Using geom_point(), construct a scatterplot for salary and seniority, colored by department. Store it in my_plot. Try adding a theme to the plot, for example:

my_plot + theme_minimal()

What happens?

  • Use labs() to modify the labels of the plot. For example:
my_plot + theme_minimal() + labs(x="Seniority (years)", y="Salary", color="Department:")
  • Use facet_grid() to create a multi-window plot
my_plot + facet_grid(~department)
  • Export your plot with the function ggsave()
my_great_plot <- my_plot + theme_minimal() + labs(x="Seniority (years)", y="Salary", color="Department:")+ facet_grid(~department)

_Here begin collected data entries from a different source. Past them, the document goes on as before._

r2SCAN shifted to the HSE06 gap run on Ba2TiGe2O8 (space group P4bm) finished: n(0) = 1.80, optical permittivity ε_opt = 3.22, index of refraction at 589 nm = 1.82, optical birefringence (λ → ∞) = 0.071, birefringence value (Δn) at λ = 589 nm = 0.074, Abbe number (νd) = 43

Calculated properties

Compound; Symmetry; System; Method; Result
CrAu3; Pm-3m; -; DFT-r2SCAN; "largest local moment 3.94 μ_B; saturation magnetization 0.78 T; unsigned degree of spin polarisation at EF 21 %; min(E_non-FM) − EFM 61 meV per magnetic atom"
BiCu16Ga15Te16S16; P1; -; r²SCANh; "ρ 5.47 g/cm3; decomposition energy (negative if stable) 55 meV/atom"
Ca2SnO4; Pbam; (111) surface; DFT-r2SCAN; ionization potential 5.02 eV
Sc16Zr48B; I4/mmm; no spin; DFT-r2SCAN; formation energy per atom 0.05 eV atom⁻¹
Pd6Pt3Ga; P21/m; (001) surface; DFT-r2SCAN; work function φ 4.84 eV
LuBi(BO3)2; R-3; -; DFT-HSE06; calculated bandgap energy 5.28 eV
Ba2SeO5; I4mm; -; r²SCAN+rVV10; mean atomic volume 16.8 Å3/atom
AlSiP3; Pnma; -; DFT-r2SCAN; "G-modulus 68 GPa; modulus of elasticity 164 GPa"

DFT results

Within r2SCAN+rVV10, monoclinic C₄H₁₀ONBr (space group P2₁/c) is found to have a compression modulus of 16 GPa. AgAuSe (space group C2/m) was studied in r²SCAN, where its compression modulus equals 32 GPa. hexagonal Sc₂AsS (space group P6₃/mmc) was studied in r²SCAN, where its compression modulus equals 96 GPa. Within r²SCAN, monoclinic Ag₃GeP₇ (space group P2₁/m) is found to have a compression modulus of 76 GPa. MAX-phase Ti₂GaC was studied in r²SCAN, where its compression modulus equals 151 GPa. tetragonal Cu₂AlBSe₄ (space group I-4) was studied in r2SCAN+rVV10, where its compression modulus equals 86 GPa. Within r²SCAN, orthorhombic TaCuSi (space group Pnma) is found to have a compression modulus of 207 GPa. orthorhombic Sc₃HfN₄ (space group Cmmm) was studied in r²SCAN, where its compression modulus equals 230 GPa.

crystal; symmetry; case; theory; remark; electron band mass [m_e]
PbAl2O4; P21/m; -; r2SCAN meta-GGA; -; 0.90
monoclinic benzene (C6H6); -; pressure: 1 GPa; rVV10; -; 1.25
C10H4Cl2N4Te4; P21/c; -; r2SCAN+D3(BJ); -; 0.55
InAlO3; R3c; -1.5% biaxial strain in the (0001) plane; SCAN; -; 0.32
C10H4Cl5NO2S; P-1; -; r2SCAN+D3(BJ); doubtful; 5.75
As1 Mg2 P3 Pb2; C2; -; GLLB-SC; -; 0.10
Hg1 Mg4 Se2 Te3; R3m; -; r2SCAN meta-GGA; -; 0.15
Al2 Li1 Na1 Se4; I-42m; lattice fixed to that of LiAgAl2Se4; HSE06 hybrid DFT; -; 0.23
Al1 As5 B2 Ga2; Cm; biaxially strained by -1% in the (010) plane; AK13; doubtful; 0.41
Bi1 Rh1 S1; P2_13; pressure: 3 GPa; mBJ; doubtful; 0.54
Hf1 O2; Pbcn; -; GLLB-SC; -; 1.08
Ga2 Se2 Te1; I4_1md; biaxially strained by +0.5% in the (100) plane; MS-PBEl; -; 0.19
Hf1 O4 Sn1; Cc; -; SCAN; -; 0.91
C6H3Cl3; C2/c; -; r2SCAN+rVV10; -; 3.35
Al6 As1 P5; Cm; -; LAK; doubtful; 0.34
KO; Cmce; -; HSE06 hybrid DFT; -; 1.09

Computed values

Task: estimate the PBEsol, with HSE06's band energies result for trigonal CdZnSe$_{2}$ (space group No. 156) (carriers: electrons).
Answer: electron mobility from full matrix elements, along the best axis 860 cm²/(V s), electron mobility in the basal plane, where the crystal is tetragonal, trigonal or hexagonal 840 cm²/(V s), electron mobility along c, where the crystal is tetragonal, trigonal or hexagonal 860 cm²/(V s), weighted electron mobility, the mobility times the density-of-states mass to the power 3/2 38 cm²/(V s), momentum relaxation time of electrons 64 fs and size of the Seebeck coefficient with 10¹⁸ electrons per cm³, by that model 210 μV/K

Simulation summary

[SevenNet-l3i5+D3(BJ) (machine-learned potential)] InGaPSb [R3m]: atomic volume = 27 Å³/atom
[PET-MAD-S 1.6+D3(BJ) (machine-learned potential)] HfZrTi2S4Se4 [C2/m], at 2 gigapascals: atomic volume = 21 Å³/atom
[MEAM (force field)] CoPd2 [Immm]: atomic volume = 13 Å³/atom
[vdW-DF] NaLiZnO2 [P3m1], uniaxial [0001] strain of -2.4%: atomic volume = 11 Å³/atom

[rev-vdW-DF2] Ge2Ti2Te5 (P-3m1): volume = 25.8 Å³/atom
[PET-OMat-S (machine-learned potential)] Ti2TaC2N (I4mm): volume = 10.4 Å³/atom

AlFe3Si5Ta3 (No. 71) | r2SCAN | shear modulus G: 128 GPa | E-modulus: 317 GPa
In3Zr (No. 139) | r2SCAN | shear modulus G: 50 GPa | E-modulus: 124 GPa
Cd31Se32Ti (No. 221) | r2SCAN | shear modulus G: 33 GPa | E-modulus: 85 GPa
Ga7InO12 (No. 2) | r2SCAN | shear modulus G: 75 GPa | E-modulus: 196 GPa
B4Mn2Ta (No. 71) | r2SCAN | shear modulus G: 217 GPa | E-modulus: 510 GPa
CaCu4Ge4HfY (No. 44) | r2SCAN | shear modulus G: 71 GPa | E-modulus: 175 GPa
Cu16La15O48Sc (No. 146) | r2SCAN+U | shear modulus G: 80 GPa | E-modulus: 207 GPa
Ba3O26Si4Ta6 (No. 189) | r2SCAN | shear modulus G: 83 GPa | E-modulus: 199 GPa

DFT results

Q: What does PBEsol give for Zn$_3$HfTi$_2$N$_6$ (space group P3m1)?
A: The calculated band gap E$_g$ is 1.2 eV.

Task: estimate the HSE06 result for titanium(IV) oxide (TiO$_2$) (space group Pbcn).
Answer: cell volume per atom 10 A^3/atom
As measured, TiO2 (P42/mnm) has a volume of 10.38 Å³/atom (diffraction).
Simulation summary

[r2SCAN+SOC] NbTe₂IBr (P1̄) (remark: doubtful: it includes the strain energy of another functional's geometry): formation energy = -0.66 eV per atom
Calculated properties

1. perovskite MgGeO3 [Pnma]: mBJ electron effective mass 0.46 m₀
2. In5GaSe6, nanosheet: PBEsol electron effective mass 0.17 m₀
3. hexagonal Na2CO3, (0001)-plane biaxial strain: +3%: PBE electron effective mass 0.60 m₀
4. cubic Mg4SnSiO8 [F-43m]: LDA electron effective mass 0.33 m₀
5. HfZrGe2Se8 [P2]: PBE electron effective mass 0.27 m₀
6. half-Heusler HfNiSi, (001)-plane biaxial strain: -3%: PBEsol (remark: doubtful) electron effective mass 0.65 m₀
7. rhombohedral ordered Cd0.5Zn0.5S [R3m], under uniaxial strain of -1.6% in the [0001] direction: PBE electron effective mass 0.15 m₀
8. AlSc4InN6 [C2/m]: r2SCAN electron effective mass 0.43 m₀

r2SCAN gives hexagonal Ir₃Si₂ (space group P6̄m2) a formation energy from the elements of -0.18 eV/atom.
r2SCAN predicts that a neutral Cu-site vacancy (V_Cu) in tetragonal Cu₄Ag (space group P4/nmm) has a change in net magnetic moment per vacancy of 0.00 Bohr magnetons.
r2SCAN+rVV10 predicts that rhombohedral ScIn₂Se₄ (space group R3̄m) has a calculated electronic band gap of 0.00 eV.
HSE06 gives monoclinic Tb₂SnSe₄ (space group P2/m) (remark: 4f levels left out) a calculated electronic band gap of 1.47 eV.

Calculated properties

crystal	symmetry	system	theory	result
YScO2(O2)	Cm	-	r2SCAN meta-GGA	r2SCAN high-frequency relative permittivity 4.19
ThIr3	Pm-3m	(111) surface	RPA, on RPBE's structures	RPA adsorption energy of CO -1.89 eV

Computed values

formula  symmetry  case  method  remark  result  measured
LaPd2Al2  P4/nmm, No. 129  (100) face  DFT (r2SCAN)  -  work function φ 3.88 eV  -
BiInS2  P21/m, No. 11  -  HSE06 with spin-orbit coupling  -  HSE06 energy gap without minus with spin-orbit interaction 0.00 eV  -
CaSiO3  P21/c  -  hybrid DFT (HSE06)  -  calculated electronic band gap 6.74 eV  -
Zn2OSe  I-42d, No. 122  -  hybrid DFT (HSE06)  -  calculated electronic band gap 1.83 eV  -
Al2GeO5  Cmcm  -  DFT (r2SCAN)  -  G-modulus 108 GPa; tensile modulus 279 GPa  -
BaSeF  Cmce, No. 64  -  r2SCAN+rVV10  -  formation energy -2.92 eV atom⁻¹  -
ScAl3N4  Cm, No. 8  -  DFT (r2SCAN)  -  cell volume per atom 11.3 Å³/atom  -
NaAu3O4  Pm-3n  (221) surface  DFT (r2SCAN)  -  specific surface energy 0.71 J/m²  -
barium chromate(V)  C2, No. 5  -  r2SCAN+U  -  magnetic moment 0.15 μ_B/atom  -
BaSr3Y2Os2O12  Pn-3  -  DFT (r2SCAN)  -  cell volume per atom 14.1 Å³/atom  -
Pr4CuS3  I4/mmm  -  DFT (r2SCAN)  -  K0 79 GPa  -
zincblende beryllium telluride  -  -  derived from r2SCAN and from the RPA on the volume (on r2SCAN's orbitals)  -  RPA contraction 1.5 %  -
YTi4N6  C2, No. 5  -  DFT (r2SCAN)  -  density ρ 4.90 g/cm3; decomposition energy (negative if stable) 138 meV per atom; energy of cohesion 6.38 eV atom⁻¹; DOS at EF 0.20 per eV per atom  -
Mg4VO5  I4/mmm, No. 139  -  r2SCAN+U  -  cell volume per atom 9.5 Å³/atom  -
ScHf4TaGe4  P4/m, No. 83  -  DFT (r2SCAN)  -  K0 143 GPa  -
Rb2K(CO3)F  C2, No. 5  -  DFT (r2SCAN)  -  formation energy -2.13 eV atom⁻¹  -
YRh5  P6/mmm, No. 191  compare: mixture  DFT (PBEsol)  -  DFT energy gap at the PBEsol level 0.00 eV  band gap 0 eV (a metal, no gap)
Mn2Fe3Cr(PO4)6  P1  (-111) surface  DFT (r2SCAN)  may be polar  specific surface energy 1.08 J/m²  -
AgAsSe  Pnma, No. 62  (010) face  DFT (r2SCAN)  -  work function φ 5.20 eV  -
Ruddlesden–Popper Ba3Sn2O7  -  -  DFT (r2SCAN)  -  reaction energy for O2 evolution 6.40 eV per molecule; mass loss as O2 in the first decomposition step 2.1 %  -
WO(PO4)  P21, No. 4  -  r2SCAN+U+rVV10  -  cell volume per atom 13.5 Å³/atom  WO(PO4) (Pna21): volume 13.67 Å³/atom (diffraction)
KZnP  P63/mmc, No. 194  -  DFT (r2SCAN)  -  G-modulus 30 GPa; tensile modulus 73 GPa  -
BaCr2As2  I4/mmm  -  DFT (PBEsol)  -  density ρ 6.44 g/cm3; decomposition energy (negative if stable) 39 meV per atom; DOS at EF 0.64 per eV per atom  -
In2SiTe  I-42d, No. 122  -  r2SCAN+rVV10  -  formation energy -0.14 eV atom⁻¹  -
α-BaZr(PO4)2  C2/m, No. 12  -  r2SCAN+rVV10  -  cell volume per atom 14.7 Å³/atom  -
Ruddlesden-Popper Sr3Cr2O7  -  -  DFT (r2SCAN)  -  cell volume per atom 12.1 Å³/atom  -
Cu4GaSn  P-6m2, No. 187  -  DFT (r2SCAN)  -  magnetic moment 0.00 μ_B/atom  -
In2AlSb3  Imm2, No. 44  (100) face  r2SCAN+rVV10  -  specific surface energy 0.61 J/m²  -
La3BiO7  Cmcm, No. 63  -  hybrid DFT (HSE06)  -  calculated Eg (direct) 2.99 eV  -
MgCrVO4  Imma, No. 74  -  r2SCAN+U  -  calculated Eg (direct) 1.46 eV  -
YAl2N3  Cmc21  -  derived from r2SCAN and from AFQMC on cohesion (with the RPA's size correction)  -  cohesive energy per unit volume (AFQMC) 0.4809 eV/Å³  -
Mn3Pt5  Cmmm  -  DFT (r2SCAN)  -  magnetic moment 0.54 μ_B/atom  -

[RPBE] three-coordinated Ge defect (2 × Ge, 1 × O neighbors) near the interface of Ge(001) with SiO2, 0.6 Å into the Ge from interface 1, total charge 0, reaction: Ge• + H2O → Ge-OH + H (remark: one path at one site in one model; the bonds that change differ from those named; the released atom ends up bonded, not free; not checked against measurements): relative energy of the final state (zero: separated neutral dangling bond and H2O gas molecule) = 1.38 eV
[LC-ωPBE] a Ge dangling bond (backed by three Ge) near the interface of GeO2 on Ge(001), 1.5 Å into the Ge from interface 2, total charge 0, reaction: Ge• + H2O → Ge-OH + H (remark: one path at one site in one model; the released atom ends up bonded, not free; an end point may not be fully relaxed; the path dips below its end; not checked against measurements): relative energy of the final state (zero: separated neutral dangling bond and H2O gas molecule) = 1.03 eV
[DFT-r2SCAN] •Ga≡N3 defect near the interface of SiO2 on polar-face Al0.25Ga0.75N, 0.6 Å into the Al0.25Ga0.75N from interface 1, the metal face, (0001), of Al0.25Ga0.75N against SiO2, total charge 0, reaction: Ga• + H2O → Ga-OH + H (remark: one path at one site in one model; the released atom ends up bonded, not free; may include a change elsewhere in the stack; the products have a lower arrangement; not checked against measurements): relative energy of the final state (zero: separated neutral dangling bond and H2O gas molecule) = 0.04 eV
[HISS] three-coordinated Si defect (2 × Si, 1 × O neighbors) near the interface of Si(001) with HfO2, 0.4 Å into the Si from interface 1, the upper (001) face of Si against HfO2, total charge 0, reaction: Si• + H2O → Si-OH + H (remark: one path at one site in one model; the released atom ends up bonded, not free; an end point may not be fully relaxed; not checked against measurements): relative energy of the final state (zero: separated neutral dangling bond and H2O gas molecule) = -0.47 eV
[r2SCAN+rVV10] a Si dangling bond (backed by two Si and one O) near the interface of SiO2 on Si(001), 1.2 Å into the Si from interface 1, total charge 0, reaction: Si• + H2O → Si-OH + H (remark: one path at one site in one model; the released atom ends up bonded, not free; an end point may not be fully relaxed; not checked against measurements): relative energy of the final state (zero: separated neutral dangling bond and H2O gas molecule) = -1.24 eV
[RPBE] near-interface Si dangling bond with three Si back-bonds at HfSiO4/Si(001), 0.6 Å into the Si from interface 1, the upper (001) face of Si against HfSiO4, total charge 0, reaction: Si• + H2O → Si-OH + H (remark: one path at one site in one model; the released atom ends up bonded, not free; an end point may not be fully relaxed; the path dips below its end; the products have a lower arrangement; not checked against measurements): relative energy of the final state (zero: separated neutral dangling bond and H2O gas molecule) = 0.60 eV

ggsave(my_great_plot, filename = here("great_plot.jpeg"))
  • Use group_by() and summarise() to compute the average and total expenditure for salaries by department
  • How many employees have just been hired in the company?

  • How many employees have just been hired in the I.T. department?

  • Compute the average salary of employees from the Finance department with at least 8 years seniority.

Create a summary table where you report:

  • the median salary by department (using the function median()),

  • the number of employees by department (using the function n()),

  • the number of new hired by department.

Save it as an excel file via the write_xlsx() function.

Given the summary table in the previous exercise, reproduce the following bar plot of the median salary by department (hint: use geom_col()).

You have to create an Excel file where employees from different department are collected in different sheets.

In R, you can create multi-sheets Excel files by feeding write_xlsx() with a list of datasets. Assume you stored the original employees.xlsxdataset in the dataframe dt. Now, try running

my_departments <- split(dt, dt$department)
  • What does the split()function do? Run ?split() to read the documentation.

  • What kind of object is stored in my_departments? Run typeof(my_departments) to investigate.

  • Feed write_xlsx() with my_departmentsto create a multi-sheet Excel file.

Practice 2

  • The HR department sent you the employees file from a different company.
  • Download the employees_company2.xlsx and import it in R.
  • As you can see, the file has a structure that is very similar to the previous database. Nevertheless, it presents two critical issues:
    • Column names do not follow a consistent notation. Sometimes they are capitalized, sometimes they are not. Some times they includes spaces, sometimes they do not.
    • There are missing values

Use the function clean_names() from the janitor package to tidy up column names automatically

  • How many missing values are present in the salary column? Use the summary() function.
  • Replace missing values with the median salary of department the missing value belongs to.